Small is beautiful. Invest as if people matter. 
Those messages get to the heart of what Sunwealth is trying to do. We see real value in the small-scale solar projects that mainstream financiers have overlooked – the rooftops and underutilized lots you see as you walk through your neighborhood. Value for communities – measured in energy savings and access to home-grown, locally-produced power. For local economies – as measured in job years and revenues created for local solar developers and installers. For the environment – measured in carbon reduction and the clean air that comes from non-extractive clean energy produced by the sun. And for investors, as measured in reliable returns quarter after quarter from an investment you can understand and feel good about. 

As we wrap up 2018, we take pride in seeing those small investments add up into something bigger. 
We have now invested over $15 million in more than 70 small-scale solar installations across 8 states. Those projects will generate more than $9 million in lifetime energy savings for our power purchasers – houses of worship, nonprofit organizations, small businesses, schools and municipalities – for whom those savings really matter. They will reduce carbon emissions by over 140,000 metric tons – the equivalent of taking close to 30,000 cars off the road for a year. And they will help create 185 job years and over $12 million in revenues for local solar developers and installers. 

Growing with purpose and intention yields far-reaching results. 

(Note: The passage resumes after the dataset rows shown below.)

When wurtzite MgTe (space group #186) is calculated with mBJ, the computed largest Eg near the Fermi energy is 3.567 eV and the computed occupied-unoccupied gap is 3.567 eV. Measurements on MgTe (P63mc) find a band gap of 3.49 eV (β, wurtzite, direct).
When Cu2CoRu (space group #123) is calculated with r²SCAN, the mean density of states in a window of roughly ±0.4 eV centred on EF is 0.734 states/eV per atom, the electron spin polarization in an energy window around EF is -12.48 % and the highest spin magnetic moment among all atomic sites is 2.030 μ_B.
We ran PBEsol on Al2Cu3Ag2 (space group #156) and found that its mean density of states in a window of roughly ±0.4 eV centred on EF is 0.242 states/eV per atom.
We ran r²SCAN on Ga3InAs2Sb2 (space group #5) and found that its a-axis lattice constant is 13.34 Å, its unit cell dimension b is 6.018 Å and its unit-cell parameter c is 6.021 Å.
When CmCl3 (space group #176) is calculated with HISS, the computed E_gap is 6.06 eV.
When the (100) surface of FeSeO4 (space group Pmn21) (11.9 Å film) is calculated with PBEsol (remark: not the ground state), the workfunction is 5.64 eV.
We ran PBEsol on a neutral Ga-on-Ag antisite in AgGa3Al (space group P63mc) (40-atom cell) (remark: doubtful) and found that its mean density of states in a window of roughly ±0.4 eV centred on EF is 0.333 states/eV per atom.
When a neutral sulfur vacancy (next to 2 Cu) in HfCu2Ba2S5 (space group #12) (30-atom cell) is calculated with PBEsol (remark: doubtful), the total spin magnetic moment of the cell is 0.048 μ_B.
We ran r²SCAN on the (100) surface plane of GaPt2Zr2 (space group #15) (4.4 Å film) and found that its computed E_gap is 0.00 eV.
We ran PBEsol on a neutral Nb-on-Ti antisite (site 1 of 3) in ZrTi3NbN5 (space group R3m) (40-atom cell, from the pure elements) (remark: doubtful: the cells may differ in a second way, such as a distortion that only some of them made, so their differences needn't come from the stated change) and found that its E_f is 1.41 eV.
When Ca4H2F2Br3Cl (space group #42) is calculated with HSE06+D3(BJ), the atomic volume is 18.1 Å³/atom.
We ran PBEsol on the (001) surface plane of Cu3ZrHf (space group #63) (8.4 Å film) and found that its workfunction is 4.14 eV.
When a neutral mercury-on-zinc antisite (site 4 of 4) in Zn2HgSeTe2 (space group #156) (36-atom cell) is calculated with r²SCANh, the computed largest Eg near the Fermi energy is 0.433 eV and the computed occupied-unoccupied gap is 0.433 eV.
When a neutral tantalum vacancy in Zn4Pd5Ta (space group #123) (40-atom cell) is calculated with HISS, the mean density of states in a window of roughly ±0.4 eV centred on EF is 0.257 states/eV per atom.
We ran SOGGA on the (100) surface of LaNiRuGe2 (space group I-4m2) (10.2 Å film) (remark: doubtful: it includes the strain energy of another functional's geometry) and found that its E_surf is 1.67 J/m2.
When SnHgAg2Te4 (space group #42) is calculated with WC, the computed E_gap is 0.00 eV.
We ran r²SCAN+rVV10+SOC on Pb substituting for Ca (12-fold site) in Ca2AsH (space group Cmcm) (1 in 16) (remark: doubtful: it includes the strain energy of another functional's geometry) and found that its substitution energy is 3.02 eV.
We ran r²SCAN on ZnNiCoTi (space group #216) and found that its atomic volume is 12.1 Å³/atom.
We ran HSEsol on ZnGeO3 (space group Pnma) and found that its computed largest Eg near the Fermi energy is 4.231 eV and its computed occupied-unoccupied gap is 4.231 eV.
We ran HSE06 on the (100) surface plane of PdPtZr6 (space group #139) (4.7 Å film) and found that its computed E_gap is 0.00 eV.
We ran HSE06 on the (11-20) surface plane of Hg2NaRbBr6 (space group #148) (10.7 Å film) and found that its E_vac − E_CBM is 3.67 eV.
When RhCo3Ni2 (space group P3m1) is calculated with r²SCAN, the atomic volume is 11.3 Å³/atom.
We ran PBEsol on ZrHf4C2N3 (space group #12) and found that its computed E_gap is 0.00 eV.
We ran PBEsol on Ag2Sc2Sr2Te3Se3 (space group #38) and found that its electron band mass is 0.66 m0.
When CdGePAs (space group #9) is calculated with SevenNet-l3i5 (machine-learned potential), the atomic volume is 24.7 Å³/atom.
When Cd substituting for In (site 2 of 4) in In4Au3SnBi (space group P3m1) (1 in 16) is calculated with r²SCAN, the mean density of states in a window of roughly ±0.4 eV centred on EF is 0.346 states/eV per atom.
We ran r²SCAN on the (101) surface plane of Cu2PSe4 (space group #121) (9.7 Å film) and found that its E_surf is 0.26 J/m2.
When Zn4CuAu2 (space group #166) is calculated with PET-OMat-S (machine-learned potential) (remark: without LO-TO splitting), the highest phonon wavenumber at q = 0 (without LO–TO splitting) is 172 cm^-1.
We ran WC on AlBN2 (space group #156) and found that its atomic volume is 8.3 Å³/atom.
When a selenium dopant on a sulfur site (site 2 of 2) in Al2S2ClBr (space group #8) (1 in 12) is calculated with HSE06+D3(BJ), the computed largest Eg near the Fermi energy is 4.449 eV and the computed occupied-unoccupied gap is 4.449 eV.
We ran HISS on the (100) surface plane of CdCsAs (space group #129) (6.9 Å film) (remark: doubtful: it includes the strain energy of another functional's geometry) and found that its E_surf is 0.38 J/m2.
When Bi3SbGe2O10 (space group #1) is calculated with MACE-MPA-0+D3(BJ) (machine-learned potential), the atomic volume is 14.6 Å³/atom.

Partners like Dan McGrath, the founder of Malden-based United Solar Associates, who has helped install solar on the rooftops of Greentown Labs and Maxwell’s Green apartments here in Somerville, provide a good example. Dan started the company out of his attic, with a vision of building a business that could support his family doing work he was proud of. Eight years later, he employs more than 30 people – skilled electricians, engineers, project managers, warehouse managers and office staff – many of whom got their start as MassCEC-sponsored interns. Dan talks about the importance of using skilled labor – and providing his employees with union wages and benefits – as well as the need to offer entry-level employees an opportunity to build a career. He remembers how people took a chance on him early on in his career, offering him “that opportunity, the space to grow, the chance to prove myself and expand my capabilities – and now I try to do that for others as well.” Today, he talks not just about providing for his family and those of his employees in the present, but also about building a legacy, something he can leave behind. 

Learn from experience and translate that learning into action. 


We have built a community of partners – local developers and installers, power purchasers and investors – and a track record of helping them achieve measurable environmental, social and financial returns. In 2019, we will look to expand on that experience by more than doubling our Solar Impact Fund to grow our impact. 

We are invested, in every sense of the word. 
December is a rush in the solar industry. Everything speeds up as developers and installers work to complete projects before the end of the month – to take advantage of daytime temperatures that are still above freezing, beat the snow and ice that comes with New England winter, and capture the tax benefit for investors that only comes with a project that’s fully commissioned by quarter-end.

In the midst of it, we take a moment – just a moment – to catch our breath and give thanks to the many partners who make our work possible. We reflect on the values we bring to bear on this work, and on the value that we are creating together. We are grateful for your partnership. And we look forward to working with you to build something really great. 

From all of us at Sunwealth, happy holidays. 
May 2019 bring you and yours peace, prosperity and plenty of sun.